The Antsiva is a 28 m motor-sailing yacht with cruising speeds of 6-8 knots, and berth space for 8 comfortably and up to 11. With her Captain and owners, Nico and Anne, she has been based at Nosy Be in NW Madagascar for over 12 years, and has sailed the waters around northern Madagascar, Mayotte and the Comoros, with longer forays into the Iles Eparses in the Mozambique Channel and to Bazaruto, and the Seychelles. The Antsiva is fully kitted out for diving with over 20 SCUBA tanks, two compressors, and dinghies, and its internal living space is also well-designed for computer-based work for recording data and photos. Wet-lab space for collections is on the upper decks, so is vulnerable to severe weather (fierce sun or rain). Hold-space is ample for samples and equipment. With a water-maker and full electrics Antsiva is well suited for long trips.

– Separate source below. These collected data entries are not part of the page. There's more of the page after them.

Relaxed surfaces of KN4Hf3YC (R3m)

Miller indices refer to the conventional cell with roughly a = 3.3 Å, c = 43.6 Å. A slab's termination, or an adsorbate's site, needn't be the most stable one. Unless it was free, the lattice is the bulk crystal's, which may come from another functional.

A (0001) slab (2 C, 6 Hf, 2 K, 8 N and 2 Y atoms), relaxed in r2SCAN with the first 10 atoms held:
20
Lattice="3.3032 0 0 0 5.7213 0 0 0 30.1757" pbc="T T F"
N 0 0 12.269
N 1.652 2.861 12.269
Y 0 1.907 13.696
Y 1.652 4.768 13.696
C 1.652 0.954 15.31
C 0 3.814 15.31
Hf 0 0 16.5
Hf 1.652 2.861 16.5
N 0 1.907 17.876
N 1.652 4.768 17.876
K 0 0.061 8.005
N 1.652 4.792 9.901
N 0 1.88 9.951
Hf 0 3.793 10.806
Hf 1.652 0.965 10.883
Hf 1.652 0.942 19.266
Hf 0 3.835 19.351
N 0 0.027 20.197
N 1.652 2.835 20.249
K 0 1.839 22.171

A (11-20) slab (7 C, 21 Hf, 7 K, 28 N and 7 Y atoms), relaxed in r2SCAN:
70
Lattice="5.7213 0 0 1.9071 14.6157 0 0 0 25.4696" pbc="T T F"
K 0.247 0.127 7.151
Y 1.78 5.882 7.611
C 3.946 7.672 7.74
N 2.185 2.161 7.798
N 5.395 12.379 7.833
N 5.717 4.461 7.881
Hf 3.935 3.177 8.012
Hf 5.731 8.87 7.99
N 1.806 10.121 8.076
Hf 3.667 11.368 8.054
N 2.856 4.549 9.22
Hf 1.087 3.079 9.265
Y 4.749 5.99 9.299
C 6.679 7.475 9.297
Hf 2.853 8.673 9.349
Hf 6.529 11.594 9.334
K 4.811 14.614 9.26
N 4.836 2.118 9.43
N 4.714 10.1 9.449
N 2.795 12.482 9.453
K 0.037 0.016 11.008
Y 1.898 5.89 11.035
N 1.994 2.199 11.071
Hf 3.929 3.058 11.142
N 5.718 4.52 11.088
C 3.806 7.512 11.076
Hf 5.702 8.713 11.146
Hf 3.736 11.53 11.143
N 5.62 12.448 11.118
N 1.862 10.066 11.161
N 4.83 2.11 12.735
Hf 1.064 3.112 12.735
N 2.885 4.479 12.735
Y 4.761 5.914 12.735
C 6.647 7.502 12.735
Hf 2.827 8.714 12.735
N 4.742 10.059 12.735
Hf 6.613 11.501 12.735
N 2.804 12.48 12.735
K 4.775 14.611 12.735
Hf 3.929 3.058 14.328
Hf 5.702 8.713 14.323
N 1.862 10.066 14.308
Hf 3.736 11.53 14.327
N 1.994 2.199 14.399
N 5.718 4.52 14.382
Y 1.898 5.89 14.434
C 3.806 7.512 14.394
N 5.62 12.448 14.352
K 0.037 0.016 14.462
N 4.836 2.118 16.04
N 4.714 10.1 16.021
N 2.795 12.482 16.017
Hf 2.853 8.673 16.121
Hf 6.529 11.594 16.135
Hf 1.087 3.079 16.205
N 2.856 4.549 16.25
Y 4.749 5.99 16.171
C 6.679 7.475 16.173
K 4.811 14.614 16.21
N 1.806 10.121 17.394
Hf 3.667 11.368 17.415
Hf 3.935 3.177 17.458
Hf 5.731 8.87 17.479
N 5.717 4.461 17.589
N 5.395 12.379 17.636
N 2.185 2.161 17.672
C 3.946 7.672 17.73
Y 1.78 5.882 17.858
K 0.247 0.127 18.318

A (0001) slab (1 C, 3 Hf, 1 K, 4 N and 1 Y atoms), relaxed in r2SCAN with the first 3 atoms held:
10
Lattice="3.3032 0 0 -1.6516 2.8607 0 0 0 28.0144" pbc="T T F"
N 0 0 12.269
Y 0 1.907 13.696
C 1.652 0.954 15.31
K 0 0 7.937
N 0 1.907 9.886
Hf 1.652 0.954 10.906
Hf 0 0 16.628
N 0 1.907 17.783
Hf 1.652 0.954 19.441
N 0 0 20.135

A (1 0 -1 10) slab (5 C, 15 Hf, 5 K, 20 N and 5 Y atoms), relaxed in r2SCAN with the first 10 atoms held:
50
Lattice="3.3032 0 0 0 17.4512 0 0 0 25.8918" pbc="T T F"
N 0 11.952 12.572
C 0 1.106 12.817
K 1.652 9.646 12.938
Hf 1.652 13.267 12.852
N 0 14.969 12.881
Y 1.652 16.685 12.9
Hf 1.652 2.624 12.965
N 0 4.297 13.011
Hf 1.652 6.005 13.036
N 0 7.314 13.32
K 1.652 6.601 7.624
N 0 8.9 7.91
Y 1.652 13.485 7.996
N 0 11.902 8.146
C 0 15.47 8.081
Hf 1.652 10.104 8.165
Hf 1.652 16.911 8.254
N 0 1.247 8.378
Hf 1.652 2.818 8.54
N 0 4.167 8.569
N 1.652 10.378 10.228
Hf 0 11.698 10.428
K 0 8.074 10.479
N 1.652 13.395 10.458
Y 0 15.043 10.457
C 1.652 16.975 10.45
Hf 0 0.983 10.591
N 1.652 2.759 10.622
Hf 0 4.532 10.635
N 1.652 5.779 10.949
N 1.652 13.527 14.989
C 1.652 2.673 15.243
Y 0 0.876 15.282
Hf 0 14.78 15.263
N 1.652 16.555 15.335
Hf 0 4.17 15.364
N 1.652 5.856 15.421
Hf 0 7.636 15.39
K 0 11.263 15.375
N 1.652 8.913 15.636
N 0 15.161 17.376
Hf 1.652 16.495 17.412
Hf 1.652 5.834 17.532
N 0 0.667 17.616
C 0 4.251 17.585
N 0 7.307 17.644
Hf 1.652 9.17 17.708
Y 1.652 2.469 17.779
N 0 10.34 17.966
K 1.652 12.772 18.162

A (10-17) slab (4 C, 12 Hf, 4 K, 16 N and 4 Y atoms), relaxed in r2SCAN with the first 15 atoms held:
40
Lattice="3.3032 0 0 -1.6516 16.0677 0 0 0 26.0171" pbc="T T F"
N 1.652 0.529 11.137
Y 0 2.223 11.412
C 1.652 4.087 11.609
Hf 0 5.566 11.982
N 1.652 7.214 12.278
Hf 0 8.898 12.557
N 1.652 10.151 13.033
K 0 12.513 13.002
N 1.652 14.848 12.984
Hf 1.652 0.039 13.458
N 0 1.718 13.74
Y 1.652 3.412 14.014
C 0 5.275 14.211
Hf 1.652 6.754 14.584
N 0 8.402 14.88
N 1.652 12.82 7.804
Hf 0 13.819 8.29
N 1.652 15.583 8.638
Y 1.652 1.052 8.728
C 0 2.977 9.101
Hf 1.652 4.354 9.448
N 0 6.102 9.824
K 1.652 11.206 9.919
Hf 1.652 7.599 10.19
N 0 13.666 10.387
N 0 8.896 10.48
Hf 1.652 14.925 10.805
Hf 1.652 10.162 15.116
N 1.652 0.097 15.627
N 0 11.382 15.616
Hf 0 1.377 15.852
K 1.652 13.858 15.891
N 1.652 2.952 16.291
Y 0 4.687 16.682
C 1.652 6.488 16.786
Hf 0 8.022 16.964
N 1.652 9.473 17.314
Hf 0 11.186 17.682
N 1.652 12.256 18.316
K 0 13.846 19.711

Relaxed structures: In2Ga2BAs5

Films of In2Ga2BAs5 with (010) faces were cut to different thicknesses. Each has the bulk's composition, and bare surfaces. Indices refer to the conventional cell of the ordered crystal (Cm). The in-plane lattice was held at the bulk's, and all atoms relaxed.

The (010) surface of In2Ga2BAs5 (Cm), 4.0 Å film, relaxed in HSE06:
20
Lattice="12.1358 0.0007 0 -2.8338 9.4233 0 0 0 14.9825" pbc="T T F"
As 2.84 3.234 5.748
As 4.244 6.911 6.159
As -1.467 8.51 6.425
As 9.852 5.289 6.522
As 8.11 1.622 6.647
Ga 4.431 4.61 6.941
In 3.121 0.959 6.978
B -0.973 6.696 7.215
Ga 9.926 3.03 7.478
In 1.068 3.904 7.512
Ga 2.441 7.741 7.505
In 5.719 8.616 7.471
B 6.512 1.985 7.767
In 7.772 5.671 8.005
Ga 9.082 9.322 8.041
As 0.625 6.333 8.336
As 5.201 0.577 8.46
As 6.018 3.799 8.557
As -0.407 2.199 8.823
As 7.491 7.946 9.234

The (010) surface of In2Ga2BAs5 (Cm), 4.0 Å film, relaxed in PBEsol:
20
Lattice="12.0867 -0.0001 0 -2.8229 9.3954 0 0 0 14.9825" pbc="T T F"
As 2.834 3.221 5.744
As 4.227 6.882 6.16
As -1.462 8.477 6.415
As 9.82 5.277 6.509
As 8.08 1.621 6.635
In 3.098 0.958 6.999
Ga 4.403 4.593 6.961
B -0.967 6.676 7.219
Ga 9.886 3.028 7.478
In 1.061 3.894 7.504
Ga 2.431 7.726 7.504
In 5.693 8.591 7.478
B 6.488 1.979 7.764
In 7.73 5.655 7.983
Ga 9.035 9.291 8.022
As 0.625 6.319 8.348
As 5.188 0.58 8.473
As 5.993 3.78 8.568
As -0.405 2.185 8.822
As 7.466 7.918 9.238

The (010) surface of In2Ga2BAs5 (Cm), 4.0 Å film, relaxed in r2SCAN:
20
Lattice="12.1295 0.0087 0 -2.8261 9.4204 0 0 0 14.9825" pbc="T T F"
As 2.851 3.234 5.746
As 4.247 6.909 6.173
As -1.47 8.511 6.431
As 9.851 5.288 6.522
As 8.111 1.633 6.658
Ga 4.426 4.612 6.942
In 3.114 0.96 6.984
B -0.971 6.694 7.21
Ga 9.925 3.039 7.478
In 1.075 3.905 7.505
Ga 2.447 7.745 7.505
In 5.726 8.62 7.477
B 6.507 1.988 7.772
In 7.765 5.674 7.998
Ga 9.078 9.327 8.04
As 0.633 6.338 8.325
As 5.199 0.574 8.46
As 6.008 3.805 8.552
As -0.405 2.194 8.809
As 7.503 7.949 9.237

The (010) surface of In2Ga2BAs5 (Cm), 5.9 Å film, relaxed in HSE06:
30
Lattice="12.1358 0.0007 0 -2.8338 9.4233 0 0 0 16.965" pbc="T T F"
As 2.628 3.308 6.06
As 9.828 5.352 6.246
As 3.73 6.924 6.242
As -1.428 8.484 6.32
As 7.775 1.818 6.544
In 5.561 8.697 6.745
In 3.267 0.885 6.752
Ga 4.453 4.676 6.821
Ga 9.908 3.002 6.926
B -0.938 6.641 7.037
As 5.247 0.558 8.482
B 6.876 1.942 8.482
As -0.521 2.117 8.482
In 1.502 3.779 8.482
As 6.164 3.959 8.482
In 8.313 5.562 8.482
As 0.487 6.281 8.482
Ga 2.753 7.494 8.482
As 7.427 8.008 8.482
Ga -2.544 9.151 8.482
B -0.938 6.641 9.928
Ga 9.908 3.002 10.038
Ga 4.453 4.676 10.144
In 3.267 0.885 10.213
In 5.561 8.697 10.22
As 7.775 1.818 10.421
As -1.428 8.484 10.645
As 9.828 5.352 10.719
As 3.73 6.924 10.723
As 2.628 3.308 10.905

The (010) surface of In2Ga2BAs5 (Cm), 5.9 Å film, relaxed in PBEsol:
30
Lattice="12.0867 -0.0001 0 -2.8229 9.3954 0 0 0 16.965" pbc="T T F"
As 2.602 3.309 6.059
As 9.804 5.336 6.237
As 3.696 6.898 6.243
As -1.432 8.445 6.317
As 7.727 1.826 6.546
In 3.236 0.889 6.771
Ga 4.426 4.663 6.846
In 5.525 8.675 6.768
Ga 9.86 2.999 6.949
B -0.927 6.62 7.048
As 5.232 0.556 8.482
B 6.858 1.926 8.482
As -0.514 2.101 8.482
In 1.512 3.765 8.482
As 6.148 3.943 8.482
In 8.317 5.53 8.482
As 0.494 6.265 8.482
Ga 2.756 7.468 8.482
As 7.415 7.979 8.482
Ga -2.501 9.123 8.482
B -0.927 6.62 9.917
Ga 9.86 2.999 10.015
Ga 4.426 4.663 10.119
In 3.236 0.889 10.194
In 5.525 8.675 10.197
As 7.727 1.826 10.419
As -1.432 8.445 10.648
As 9.804 5.336 10.728
As 3.696 6.898 10.722
As 2.602 3.309 10.906

The (010) surface of In2Ga2BAs5 (Cm), 5.9 Å film, relaxed in r2SCAN:
30
Lattice="12.1295 0.0087 0 -2.8261 9.4204 0 0 0 16.965" pbc="T T F"
As 2.628 3.315 6.06
As 9.833 5.346 6.246
As 3.729 6.928 6.248
As -1.426 8.483 6.321
As 7.781 1.828 6.539
In 3.263 0.888 6.75
In 5.568 8.7 6.745
Ga 4.442 4.683 6.821
Ga 9.906 3.007 6.931
B -0.933 6.638 7.028
As 5.245 0.558 8.482
B 6.879 1.945 8.482
As -0.521 2.111 8.482
In 1.502 3.779 8.482
As 6.149 3.969 8.482
In 8.314 5.554 8.482
As 0.487 6.285 8.482
Ga 2.755 7.498 8.482
As 7.441 8.009 8.482
Ga -2.531 9.152 8.482
B -0.933 6.638 9.937
Ga 9.906 3.007 10.034
Ga 4.442 4.683 10.144
In 3.263 0.888 10.215
In 5.568 8.7 10.22
As 7.781 1.828 10.426
As -1.426 8.483 10.644
As 9.833 5.346 10.719
As 3.729 6.928 10.717
As 2.628 3.315 10.905

The (010) surface of In2Ga2BAs5 (Cm), 7.9 Å film, relaxed in HSE06:
40
Lattice="12.1358 0.0007 0 -2.8338 9.4233 0 0 0 18.9475" pbc="T T F"
As 2.626 3.312 5.984
As 9.882 5.371 6.245
As 3.74 6.896 6.236
As -1.414 8.487 6.319
As 7.734 1.814 6.602
In 3.209 0.922 6.842
Ga 4.408 4.647 6.901
In 5.496 8.709 6.874
Ga 9.834 3.034 7.028
B -0.957 6.678 7.143
In 1.35 3.857 8.257
In 8.227 5.564 8.326
Ga 2.682 7.497 8.389
Ga -2.646 9.232 8.353
As 5.184 0.55 8.501
B 6.79 1.932 8.492
As -0.617 2.153 8.519
As 6.121 3.94 8.516
As 7.399 8.014 8.487
As 0.421 6.344 8.628
As 7.906 1.632 10.319
As 9.835 5.262 10.447
As 4.034 6.865 10.428
As -1.364 8.651 10.431
As 2.748 3.302 10.46
B -0.695 6.643 10.455
In 3.576 0.852 10.622
Ga 10.167 2.785 10.558
Ga 4.838 4.521 10.595
In 6.001 8.569 10.69
B 6.528 1.967 11.805
Ga 2.349 7.745 11.92
Ga 9.059 9.359 12.047
In 0.845 3.997 12.074
In 7.86 5.634 12.106
As 0.249 6.525 12.346
As 6.071 3.775 12.628
As 5.231 0.659 12.702
As 11.225 2.184 12.711
As 7.277 8.024 12.964

The (010) surface of In2Ga2BAs5 (Cm), 7.9 Å film, relaxed in PBEsol:
40
Lattice="12.0867 -0.0001 0 -2.8229 9.3954 0 0 0 18.9475" pbc="T T F"
As 2.606 3.303 5.993
As 9.852 5.366 6.241
As 3.706 6.862 6.254
As -1.41 8.449 6.314
As 7.685 1.827 6.607
In 3.183 0.92 6.875
Ga 4.38 4.628 6.93
In 5.447 8.691 6.901
Ga 9.784 3.04 7.044
B -0.943 6.658 7.149
In 1.356 3.853 8.271
In 8.204 5.537 8.328
Ga -2.622 9.204 8.347
Ga 2.681 7.465 8.411
As 5.176 0.541 8.51
B 6.767 1.924 8.499
As -0.608 2.142 8.51
As 6.097 3.922 8.527
As 7.377 7.988 8.479
As 0.424 6.331 8.633
As 7.879 1.634 10.314
As 9.808 5.239 10.438
B -0.688 6.621 10.448
As 4.024 6.84 10.437
As -1.357 8.62 10.42
Ga 10.135 2.767 10.537
As 2.745 3.291 10.468
In 3.572 0.839 10.62
Ga 4.832 4.507 10.6
In 5.987 8.55 10.676
B 6.512 1.961 11.799
Ga 2.329 7.737 11.904
In 0.815 3.994 12.047
Ga 9.011 9.325 12.017
In 7.815 5.617 12.072
As 0.23 6.524 12.341
As 6.044 3.751 12.634
As 5.22 0.669 12.707
As 11.161 2.164 12.693
As 7.238 8 12.955

The (010) surface of In2Ga2BAs5 (Cm), 7.9 Å film, relaxed in r2SCAN:
40
Lattice="12.1295 0.0087 0 -2.8261 9.4204 0 0 0 18.9475" pbc="T T F"
As 2.629 3.314 5.984
As 9.886 5.367 6.246
As 3.738 6.897 6.246
As -1.417 8.488 6.327
As 7.741 1.825 6.595
In 3.205 0.921 6.842
Ga 4.401 4.652 6.896
In 5.5 8.713 6.87
Ga 9.835 3.039 7.027
B -0.949 6.676 7.135
In 1.355 3.858 8.26
In 8.225 5.561 8.322
Ga 2.689 7.498 8.395
Ga -2.644 9.233 8.358
As 5.182 0.547 8.501
B 6.787 1.938 8.486
As -0.616 2.152 8.515
As 6.108 3.949 8.512
As 7.405 8.016 8.484
As 0.431 6.347 8.621
As 7.908 1.641 10.327
As 9.834 5.262 10.447
As 4.036 6.866 10.432
As -1.37 8.655 10.435
As 2.754 3.302 10.464
B -0.69 6.643 10.461
In 3.574 0.847 10.625
Ga 10.166 2.792 10.552
Ga 4.834 4.527 10.59
In 6.007 8.573 10.688
B 6.529 1.97 11.812
Ga 2.358 7.745 11.92
In 0.848 3.998 12.077
In 7.857 5.636 12.105
Ga 9.053 9.367 12.052
As 0.263 6.531 12.352
As 6.061 3.782 12.62
As 5.234 0.653 12.702
As 11.216 2.191 12.702
As 7.281 8.028 12.963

Antsiva fills a much-needed niche for coral reef-oriented field research. I’ve been on her 3 times, and found that her combination of amenities and the experience and interest of her crew is perfect for coral reef survey expeditions. With a full gamut of new technologies (auto-pilot linked to charts/mapping software, weather satellite downlinks, etc.) and Nico’s experience in the region and with the boat, the Antsiva is able to get to shallow and sheltered areas not accessible to larger vessels, or where Captains of institutional research vessels would never dare to try. The logistics of getting divers and equipment onto and off the dinghies, and to dive sites twice and in some cases three times a day are well-worked out, and Antsiva makes the most of opportunities by moving the yacht to the closest place possible to reduce long dinghy rides. The engineer/dinghy operator and compressor operator/yacht-hand make operations easy, and leave the scientists free to deal with their main work. I know of many other research trips that have used the vessel (sediment sampling, birds/turtles on remote islands) and highly recommend it, so Antsiva clearly has a good sense of satisfying the needs of research operations.
On top of this, the food and ambiance are fantastic and relaxed, with a French flair. The boat operates in French (and Swahili with Said, the yacht-hand!), so having one fully francophone team member will be important for the logistics of a cruise. While she has focused in the NW and SW parts of the Mozambique channel there is no reason for Antsiva not to go farther afield, and she may become one of the principle expedition vessels used more broadly in the WIO.